Highgate, like the others of the Magnificent Seven, soon became a fashionable place for burials and was much admired and visited. The Victorian attitude to death and its presentation led to the creation of a wealth of Gothic tombs and buildings. It occupies a spectacular south-facing hillside site slightly downhill from the top of the hill of Highgate itself, next to Waterlow Park. In 1854 the area to the east of the original area across Swains Lane was bought to form the eastern part of the cemetery. This part is still used today for burials, as is the western part. Most of the open unforested area in the new addition still has fairly few graves on it.
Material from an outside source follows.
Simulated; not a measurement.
{"formula": "Li3Mn4PaO12", "space_group": "Im-3", "property": "refractive index and optical absorption", "method": {"name": "r²SCAN+U by independent particles, moved to HSE06's gap, without excitons, local fields, phonons or spin–orbit coupling", "program": "dft", "known_error": "We have no test on magnets, and in our tests on 54 other crystals with direct gaps over 1.2 eV, it missed the refractive index measured below the gap by 3% on average."}, "notes": ["In a magnet one shift for all transitions is crude, and those within an ion's own shell, which colour many such crystals, are missing. If p, d or f levels of Pa form a band edge, spin–orbit coupling mixes them, which can brighten a weak or forbidden transition, though not one that parity forbids. r²SCAN+U misplaces the f levels of Pa, so the transitions from or to them are unreliable.", "Spin–orbit coupling, which is left out, narrows the band gap by an estimated 0.06 eV, and may move the onsets by as much.", "The onsets share the error of HSE06's gap. In our tests on 44 magnetic insulators of 3d metals, HSE06 missed the measured gap, mostly an edge of absorption, by 0.7 eV on average, and was usually too wide.", "Coordinates of k are in the reciprocal axes of the conventional cell.", "The remaining notes are on the crystal's structure and ground state.", "Few compounds of Pa have been made, so a missing competing phase is likelier than usual.", "In our tests on oxides, the gap in r²SCAN with a U missed measured ones by 0.5 eV on average, and was about as often too wide as too narrow.", "r²SCAN+U can choose the wrong magnetic order, or give one to a crystal that really has none."], "caution": "Some of these results are doubtful; see the notes after them.", "structure": {"cell": {"a": 7.215}, "sites": [["Li", "6b", 0, 0.5, 0.5], ["Mn", "8c", 0.25, 0.25, 0.25], ["Pa", "2a", 0, 0, 0], ["O", "24g", 0, 0.1814, 0.2873]], "relaxed_in": "r²SCAN+U (U = 1.7 eV on Mn)", "starting_structure": "a calculated one from the Alexandria database"}, "values": {"refractive_index_at_long_wavelengths": 2.69, "electronic_permittivity": 7.21, "refractive_index_at_589_nm": 3.08, "abbe_number": null, "onset_of_direct_absorption_at_1_per_μm_eV": 2.29, "onset_above_band_gap_eV": 0.11, "onset_of_direct_absorption_at_10_per_μm_eV": 2.42, "direct_absorption_at_589_nm_per_μm": 0, "efficiency_of_an_ideal_solar_cell_0.5_μm_thick_by_direct_absorption_percent": 15.6}, "ground_state": {"method": "r²SCAN+U", "program": "dft", "energy_above_hull_meV_per_atom": 91, "magnetic_order": "ferromagnetic"}, "notes_on_the_results": {"notes": ["Every transition is moved up by 1.00 eV, which makes the least direct gap 2.28 eV, as in HSE06. The band gap in HSE06 is 2.18 eV, and without phonons nothing is absorbed between the two.", "The transition across r²SCAN+U's least direct gap, at a point near k = (0.61, 0, 0), is weak: its Kane energy 2|p|²/m is 0.15 eV, as a mean over polarisations. The first transition at that point whose mean Kane energy is 1 eV or more lies 1.28 eV higher.", "Up to 9 eV, the mean ε₂, smoothed by 0.1 eV, has a peak of 9.3 at 5.8 eV.", "The index rises by 0.2868 from 656 to 486 nm, for an Abbe number of 7.3, which doesn't count, since the crystal absorbs at or near those wavelengths.", "Sunlight (AM1.5G) offers 11.0 mA/cm² above the band gap of 2.18 eV, of which a film 500 nm thick on a mirror, with no reflection at its front, absorbs 9.1 by direct transitions. With only the radiative loss of a perfect absorber with that gap, a film's efficiency would be 15.6%."]}, "run_times": {"this_property": ["HSE06 single point with band energies (20 atoms, 32 k-points, bands at 2 k-points, spin-polarised): 87 s on 16 vCPUs (Intel Xeon).", "r²SCAN+U single point with independent-particle optics, 2 runs (20 atoms, 6×6×6 k-mesh, spin-polarised): 71 s (1 k-point for the optics, 57 empty bands) and 17 min (80 empty bands, k·p interpolation between the k-points) on 4 vCPUs (Intel Xeon).", "Together these used 96 vCPU-minutes."]}}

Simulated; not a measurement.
{"series": "Ions by the loss of Cp from TiCp2Clₙ, in the gas", "what_changes": "the number of Cl ligands, n", "about": "These values are gathered from the members' own records, and the series may have further members that aren't given here. A pair of members is compared in the methods that have both. The methods disagree on it if two put it in opposite orders, each by more than any stated margin, and it's otherwise too close to tell if one is within that margin. Signs are counted likewise. A percentage is null where the mean size is within the margin. Agreement between methods doesn't show that they're right.", "quantities": [{"quantity": "the threshold at 0 K of dissociative attachment, with the electron on what is lost, in eV", "methods_and_checks": ["A threshold is the least energy that an electron has to bring for the parts at rest, with no barrier or resonance calculated, and a negative one means that the step gives out energy. Single points in PySCF, in a triple-zeta basis with diffuse functions (quadruple zeta for CCSD(T)), on ωB97X-D3(BJ) structures, with a shared spin–orbit shift and, unless the value is vertical, zero-point energy. A member may never have been made. Thresholds of attachment aren't checked against measurements."], "members": [{"member": "e⁻ + TiCp2 → TiCp + Cp⁻", "note": "The doublet of TiCp lies too close to its quartet to be sure of its spin.", "ωB97M-V": 3.09, "PBE0-D3(BJ)": 3.0, "r²SCAN-D4": 2.99, "B2GP-PLYP-D3(BJ)": 3.06}, {"member": "e⁻ + TiCp2Cl → TiCpCl + Cp⁻", "ωB97M-V": 1.78, "PBE0-D3(BJ)": 1.84, "r²SCAN-D4": 1.92, "B2GP-PLYP-D3(BJ)": 1.98}, {"member": "e⁻ + TiCp2Cl2 → TiCpCl2 + Cp⁻", "ωB97M-V": 0.37, "PBE0-D3(BJ)": 0.51, "r²SCAN-D4": 0.65, "B2GP-PLYP-D3(BJ)": 1.02}], "agreement": {"margin": 0.05, "all methods": {"on_each_member's_sign": {"agree": 3, "disagree": 0}, "on_each_pair's_order": {"agree": 3, "disagree": 0}}, "PBE0-D3(BJ) against ωB97M-V": {"on_each_member's_sign": {"agree": 3, "disagree": 0}, "on_each_pair's_order": {"agree": 3, "disagree": 0}, "mean_difference": 0.0367, "mean_absolute_difference_as_percent_of_the_mean_size": 5.5, "mean_absolute_difference_in_changes_between_members_as_percent_of_their_mean_size": 8.5}, "r²SCAN-D4 against ωB97M-V": {"on_each_member's_sign": {"agree": 3, "disagree": 0}, "on_each_pair's_order": {"agree": 3, "disagree": 0}, "mean_difference": 0.107, "mean_absolute_difference_as_percent_of_the_mean_size": 9.9, "mean_absolute_difference_in_changes_between_members_as_percent_of_their_mean_size": 14.0}, "B2GP-PLYP-D3(BJ) against ωB97M-V": {"on_each_member's_sign": {"agree": 3, "disagree": 0}, "on_each_pair's_order": {"agree": 3, "disagree": 0}, "mean_difference": 0.273, "mean_absolute_difference_as_percent_of_the_mean_size": 16.8, "mean_absolute_difference_in_changes_between_members_as_percent_of_their_mean_size": 25.0}}}, {"quantity": "the threshold at 0 K of dissociative ionisation, in eV", "methods_and_checks": ["A threshold is the least energy that an electron has to bring for the parts at rest, with no barrier or resonance calculated, and a negative one means that the step gives out energy. Single points in PySCF, in a triple-zeta basis with diffuse functions (quadruple zeta for CCSD(T)), on ωB97X-D3(BJ) structures, with a shared spin–orbit shift and, unless the value is vertical, zero-point energy. A member may never have been made. The check that follows covers only the members that are marked as within it. On 16 measured thresholds of dissociative ionisation (of halomethanes, three hydrides and three carbonyls), ωB97M-V is off by a mean of 0.25 eV (2.1%), which passes the limit of 3% that was set beforehand, as do its trends."], "members": [{"member": "e⁻ + TiCp2 → TiCp⁺ + Cp + 2 e⁻", "ωB97M-V": 10.28, "PBE0-D3(BJ)": 10.23, "r²SCAN-D4": 10.21, "B2GP-PLYP-D3(BJ)": 10.42}, {"member": "e⁻ + TiCp2Cl → TiCpCl⁺ + Cp + 2 e⁻", "ωB97M-V": 10.36, "PBE0-D3(BJ)": 10.31, "r²SCAN-D4": 10.34, "B2GP-PLYP-D3(BJ)": 10.54}, {"member": "e⁻ + TiCp2Cl2 → TiCpCl2⁺ + Cp + 2 e⁻", "ωB97M-V": 10.05, "PBE0-D3(BJ)": 9.97, "r²SCAN-D4": 9.88, "B2GP-PLYP-D3(BJ)": 10.35}], "agreement": {"margin": 0.05, "all methods": {"on_each_member's_sign": {"agree": 3, "disagree": 0}, "on_each_pair's_order": {"agree": 3, "disagree": 0}}, "PBE0-D3(BJ) against ωB97M-V": {"on_each_member's_sign": {"agree": 3, "disagree": 0}, "on_each_pair's_order": {"agree": 3, "disagree": 0}, "mean_difference": -0.06, "mean_absolute_difference_as_percent_of_the_mean_size": 0.6, "mean_absolute_difference_in_changes_between_members_as_percent_of_their_mean_size": 9.7}, "r²SCAN-D4 against ωB97M-V": {"on_each_member's_sign": {"agree": 3, "disagree": 0}, "on_each_pair's_order": {"agree": 3, "disagree": 0}, "mean_difference": -0.0867, "mean_absolute_difference_as_percent_of_the_mean_size": 0.8, "mean_absolute_difference_in_changes_between_members_as_percent_of_their_mean_size": 48.4}, "B2GP-PLYP-D3(BJ) against ωB97M-V": {"on_each_member's_sign": {"agree": 3, "disagree": 0}, "on_each_pair's_order": {"agree": 3, "disagree": 0}, "mean_difference": 0.207, "mean_absolute_difference_as_percent_of_the_mean_size": 2.0, "mean_absolute_difference_in_changes_between_members_as_percent_of_their_mean_size": 51.6}}}, {"quantity": "the threshold at 0 K of dissociative attachment, with the electron on what remains, in eV", "methods_and_checks": ["A threshold is the least energy that an electron has to bring for the parts at rest, with no barrier or resonance calculated, and a negative one means that the step gives out energy. Single points in PySCF, in a triple-zeta basis with diffuse functions (quadruple zeta for CCSD(T)), on ωB97X-D3(BJ) structures, with a shared spin–orbit shift and, unless the value is vertical, zero-point energy. A member may never have been made. Thresholds of attachment aren't checked against measurements."], "members": [{"member": "e⁻ + TiCp2 → TiCp⁻ + Cp", "note": "The methods disagree on the spin of TiCp⁻: the quintet is lower in PBE0-D3(BJ) and r²SCAN-D4, by up to 0.15 eV. The relaxed TiCp⁻ is taken as the triplet in every method. In r²SCAN-D4, TiCp⁻ slid away from the electronic state that it started in.", "ωB97M-V": 4.33, "PBE0-D3(BJ)": 4.4, "r²SCAN-D4": 4.3, "B2GP-PLYP-D3(BJ)": 4.46}, {"member": "e⁻ + TiCp2Cl → TiCpCl⁻ + Cp", "note": "The doublet of TiCpCl⁻ lies too close to its quartet to be sure of its spin.", "ωB97M-V": 3.09, "PBE0-D3(BJ)": 2.94, "r²SCAN-D4": 2.88, "B2GP-PLYP-D3(BJ)": 3.29}, {"member": "e⁻ + TiCp2Cl2 → TiCpCl2⁻ + Cp", "ωB97M-V": 0.59, "PBE0-D3(BJ)": 0.8, "r²SCAN-D4": 0.98, "B2GP-PLYP-D3(BJ)": 1.53}], "agreement": {"margin": 0.05, "all methods": {"on_each_member's_sign": {"agree": 3, "disagree": 0}, "on_each_pair's_order": {"agree": 3, "disagree": 0}}, "PBE0-D3(BJ) against ωB97M-V": {"on_each_member's_sign": {"agree": 3, "disagree": 0}, "on_each_pair's_order": {"agree": 3, "disagree": 0}, "mean_difference": 0.0433, "mean_absolute_difference_as_percent_of_the_mean_size": 5.4, "mean_absolute_difference_in_changes_between_members_as_percent_of_their_mean_size": 9.6}, "r²SCAN-D4 against ωB97M-V": {"on_each_member's_sign": {"agree": 3, "disagree": 0}, "on_each_pair's_order": {"agree": 3, "disagree": 0}, "mean_difference": 0.05, "mean_absolute_difference_as_percent_of_the_mean_size": 7.9, "mean_absolute_difference_in_changes_between_members_as_percent_of_their_mean_size": 16.0}, "B2GP-PLYP-D3(BJ) against ωB97M-V": {"on_each_member's_sign": {"agree": 3, "disagree": 0}, "on_each_pair's_order": {"agree": 3, "disagree": 0}, "mean_difference": 0.423, "mean_absolute_difference_as_percent_of_the_mean_size": 15.9, "mean_absolute_difference_in_changes_between_members_as_percent_of_their_mean_size": 21.7}}}]}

The cemetery's grounds are full of trees, shrubbery and wild flowers, all of which have been planted and grown without human influence. The grounds are a haven for birds and small animals such as foxes. The Egyptian Avenue and the Circle of Lebanon (topped by a huge Cedar of Lebanon) feature tombs, vaults and winding paths dug into hillsides. For its protection, the oldest section, which holds an impressive collection of Victorian mausoleums and gravestones, plus elaborately carved tombs, allows admission only in tour groups. The newer eastern section, which contains a mix of Victorian and modern statuary, can be toured unescorted.
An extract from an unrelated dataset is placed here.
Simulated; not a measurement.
{"formula": "Y2HfInN", "space_group": "P4/mmm", "property": "optical response and colour of a metal", "method": {"name": "r²SCAN", "program": "dft", "known_error": "In our tests on 21 metals, its reflectance near 633 nm missed the measured one by 4 percentage points in the median, but by 19 to 28 in copper, TiN and AuAl₂, and in an earlier test by 38 in VN."}, "notes": ["The spectrum is that of independent particles, without local fields or spin–orbit coupling. The free electrons' damping isn't calculated, but taken as 0.1 eV. The transitions between bands are smeared by 0.1 eV, and their lifetimes, which would smooth peaks and dips, are left out.", "A reflectance is a flat surface's at normal incidence, and the colour is that of its mirror reflection in daylight. They and ε are means over polarisations. The film is free-standing and has that mean ε, and the sunlight is AM1.5G. The sphere is far smaller than the wavelength, and a value for a range is a mean over photon energy.", "These are the figures of the magnetic order that is given, and can change much with that order. The plasma energy and colour can be far off if the moments are false.", "The lowest plasmon is taken as the first energy at which ε₁ rises through zero with an ε₂ under 2, or under 5 if that zero is sharp. The strongest peak of energy loss can lie far higher. Over 8 eV ε₁ often grazes zero, so the plasmon can be many eV wide, and another zero could have counted. Its energy hasn't been tested against measurement.", "The remaining notes are on the crystal's structure and ground state.", "r²SCAN can give a metal moments that are too large, or that the real one lacks, and can choose the wrong order."], "caution": "The crystal's structure or ground state is in some doubt; see the notes after the results.", "values": {"unscreened_plasma_energy_of_free_electrons_eV": 3.36, "least_unscreened_plasma_energy_over_polarisations_eV": 3.19, "polarisation_of_plasmon_and_onset": "none, as they are those of the mean ε", "lowest_plasmon_eV": 8.86, "interband_onset_eV": null, "reflectance_percent": {"450 nm": 52, "550 nm": 54, "633 nm": 53, "650 nm": 53}, "permittivity_at_633_nm": {"ε1": 5.5, "ε2": 23}, "interband_ε2": {"0.5 eV": 6.0, "0.75 eV": 4.1, "1 eV": 11, "1.25 eV": 17, "1.5 eV": 20, "2 eV": 22, "3 eV": 12, "5 eV": 7.4}, "colour_CIELAB": {"L*": 78, "a*": -1, "b*": 1, "C*": 2}, "sunlight_absorbed_by_an_opaque_piece_percent": 50, "daylight_through_a_10_nm_film_percent": 21, "width_of_hyperbolic_range_eV": 0.0, "absorption_of_a_small_sphere_in_water_um2_per_um3": {"400 to 700 nm": 15, "700 to 1350 nm": 3.8}, "mean_interband_ε2_from_800_to_2500_nm": 12}, "structure": {"cell": {"a": 4.867, "c": 4.385}, "sites": [["Y", "2e", 0, 0.5, 0.5], ["Hf", "1a", 0, 0, 0], ["In", "1c", 0.5, 0.5, 0], ["N", "1b", 0, 0, 0.5]], "relaxed_in": "r²SCAN", "starting_structure": "a calculated one from the Alexandria database"}, "ground_state": {"method": "r²SCAN", "program": "dft", "energy_above_hull_meV_per_atom": 112, "magnetic_order": "ferromagnetic", "kind_of_order_is_decided_in_this_method": false}, "notes_on_the_results": {"notes": ["The free electrons' plasma energy is 3.36 eV (3.4 across c and 3.2 along c). The mean ε₁ first rises through zero at 0.70 eV, but with an ε₂ of 6.4 that is too damped to count as a plasmon. The lowest zero that is sharp, or has little loss, is the plasmon at 8.86 eV.", "Up to 8 eV, the mean ε₂ of the transitions between bands has a local peak of 24 at 1.8 eV. It is already over 1 at 0.3 eV, the lowest energy that is looked at, so no onset is given. A clear window, in which it stays under 1 just above the plasmon, is looked for only where the plasmon lies under 5 eV.", "Between 0.5 and 5 eV, a small sphere of it in water absorbs with its most prominent peak at 0.70 eV, where its cross-section for each volume is 8.7 μm² per μm³ and ε is −3.7 + 6.5i for the polarisation that absorbs most. By 5 eV that cross-section has risen further, to 64. The sphere's plasmon needs ε₁ near −3.5 and a small ε₂.", "From 4.20 eV to 5.38 eV, ε₁ is negative for one polarisation and positive for another, and that is the widest of several such stretches. But to count as hyperbolic it has to be larger in size than ε₂ in both, and no such range is 0.05 eV wide. Within that stretch it comes nearest at 4.89 eV, where ε is −2.0 + 7.8i across c and 1.8 + 7.3i along c.", "The remaining notes are on the crystal's structure and ground state.", "The magnetic order is undecided, since the lowest states are too close to rank with confidence."]}, "run_times": {"this_property": ["r²SCAN single point with independent-particle optics (5 atoms, 864 k-points, 80 bands, k·p interpolation between the k-points, spin-polarised): 2.1 min on 4 vCPUs (Intel Xeon)."]}}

The tomb of Karl Marx, the Egyptian Avenue and the Columbarium are Grade I listed buildings.

Highgate Cemetery was featured in the popular media from the 1960s to the late 1980s for its so-called occult past, particularly as being the alleged site of the "Highgate Vampire".
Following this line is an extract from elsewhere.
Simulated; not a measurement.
{"formula": "ZnSnBi2", "space_group": "I-42d", "property": "surface energy and work function", "of": {"face": "(1 0 1)", "terminations": ["half a plane of Zn, with Bi at 0.72 Å beneath it as cut", "half a plane of Zn, with Bi at 0.56 Å beneath it as cut"]}, "method": {"name": "r²SCAN+rVV10 on a slab", "program": "dft", "known_error": "In our r²SCAN tests, work functions were 0.2 eV too low on average and up to 0.7 (37 faces of 16 crystals), and five elements' mean surface energies within 21% of measurement; compounds' are untested."}, "notes": ["The surface stress is rough: in our test on one face of a metal, it went from 0.8 to 1.9 N/m with the mesh and the thickness.", "The cut leaves half of one plane on each side, and a face that ends in a whole plane can have very different values.", "The cut breaks 6.4 Zn–Bi (2.71 Å) and 2.1 Sn–Bi (2.92 Å) bonds per nm², for the two new faces together.", "The slab's two sides differ, so its energy and stress are their means, and any pair of numbers is in the order of the terminations.", "The slab is bare and stoichiometric. A learned potential (PET-OMat) chose its cut and starting positions, from which r²SCAN+rVV10 relaxed it, with its middle held. A reconstruction may have been missed, and no other thickness was tried.", "The values leave out spin–orbit coupling."], "caution": "Some of these results are doubtful; see the notes after them.", "structure": {"cell": {"a": 6.465, "c": 13.042}, "sites": [["Zn", "4a", 0, 0, 0], ["Sn", "4b", 0, 0, 0.5], ["Bi", "8d", 0.2218, 0.25, 0.125]], "relaxed_in": "r²SCAN+rVV10", "starting_structure": "a calculated one from the Alexandria database", "slab": {"atoms": 48, "thickness_A": 17.4, "surface_cell": {"a": 7.96, "b": 12.13, "gamma": 102.9}}}, "values": {"mean_surface_energy_J_per_m2": 0.56, "work_function_eV": [3.99, 4.4], "mean_tensile_surface_stress_averaged_over_directions_N_per_m": 0.6, "outer_atoms_move_out_from_slab_middle_A": [{"Zn": -1.06}, {"Zn": -1.09}]}, "ground_state": {"method": "r²SCAN+rVV10", "program": "dft", "energy_above_hull_meV_per_atom": 76, "magnetic_order": "none"}, "notes_on_the_results": {"notes": ["Relaxing moves Zn atoms by up to 1.2 Å, so the values are of a face that has rearranged, and may no longer end as it was cut.", "Another cut of this face gives 0.57 J/m², as the mean of its two sides.", "Another cut of this face gives 0.57 J/m².", "The remaining notes are on the crystal's structure and ground state.", "The ground state's bands, in r²SCAN+rVV10, touch or overlap only slightly, and that functional can close a real gap.", "Spin–orbit coupling takes the ground state's density of states at the Fermi level from 0.05 to 0.12 per eV per atom."]}, "run_times": {"this_property": ["The learned potential PET-OMat, first guess at the structure, which DFT may not use (8 atoms): 8 s on 4 vCPUs (Intel Xeon).", "The learned potential PET-OMat, screening and relaxations of candidate slabs, 4 runs (at most 112 atoms): from 31 s (1 face) to 4.1 min (13 faces) on 16 vCPUs, summing to 6.7 min.", "r²SCAN+rVV10 relaxation in a fixed cell, 5 runs (cell with vacuum): from 66 s (16 atoms, 36 k-points, 6 steps) to 6.2 min (48 atoms, 18 k-points, 7 steps) on 16 vCPUs, summing to 12 min.", "r²SCAN+rVV10 relaxation in a fixed cell, 2 runs (cell with vacuum): 7 s (32 atoms, 16 k-points, 7 steps) and 8 s (48 atoms, 15 k-points, 6 steps) on one H100 GPU.", "r²SCAN+rVV10 single point, 3 runs: from 48 s (8 atoms, 735 k-points) to 3.6 min (24 atoms, 49 k-points, cell with vacuum) on 4 vCPUs, summing to 7.5 min.", "r²SCAN+rVV10 single point, 11 runs: from 31 s (16 atoms, 360 k-points) to 3.5 min (48 atoms, 35 k-points, cell with vacuum) on 16 vCPUs, summing to 20 min.", "r²SCAN+rVV10 single point with band energies, 2 runs (32 atoms, bands at 14 k-points, cell with vacuum): 1.9 min (45 k-points) and 3.0 min (36 k-points) on 16 vCPUs (Intel Xeon).", "Together these used 12 vCPU-hours and 16 s of an H100.", "These runs were for 7 cuts of its faces together."]}}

Friends of Highgate Cemetery

The Friends of Highgate Cemetery Trust was set up in 1975 and acquired the freehold of both East and West Cemeteries by 1981, since when they have had responsibility for the maintenance of the location. In 1984 they published Highgate Cemetery: Victorian Valhalla by John Gay.[4]

Interments

The most famous burial in the East cemetery is probably Karl Marx (whose tomb's attempted bombings on 2 September 1965[5] and in 1970[6] are still recalled by some Highgate residents), and it is celebrated by a memorial (he was buried nearby).

There are many other prominent figures, Victorian and otherwise, buried at Highgate Cemetery. Most of the historically notable figures lie in the Western part. Tours of the most famous graves are available, but due to vandalism and souvenir hunters visitors are no longer allowed to explore unaccompanied, unless they have a personal connection with the cemetery and thus hold a pass.

Notable gravesites

East Cemetery

West Cemetery

War Graves

The cemetery contains the graves of 316 Commonwealth service personnel maintained and registered by the Commonwealth War Graves Commission, in both the East and West Cemetery, 257 from the First World War and 59 from the Second. Those whose graves could not be marked by headstones are listed on a Screen Wall memorial erected near the Cross of Sacrifice in the older (Western) Cemetery.[7]

Fictional references

Gallery

Visiting

In 2010 the West Cemetery can only be visited as a guided tour (for which a small fee is asked). The East Cemetery can be visited after paying a small entrance fee.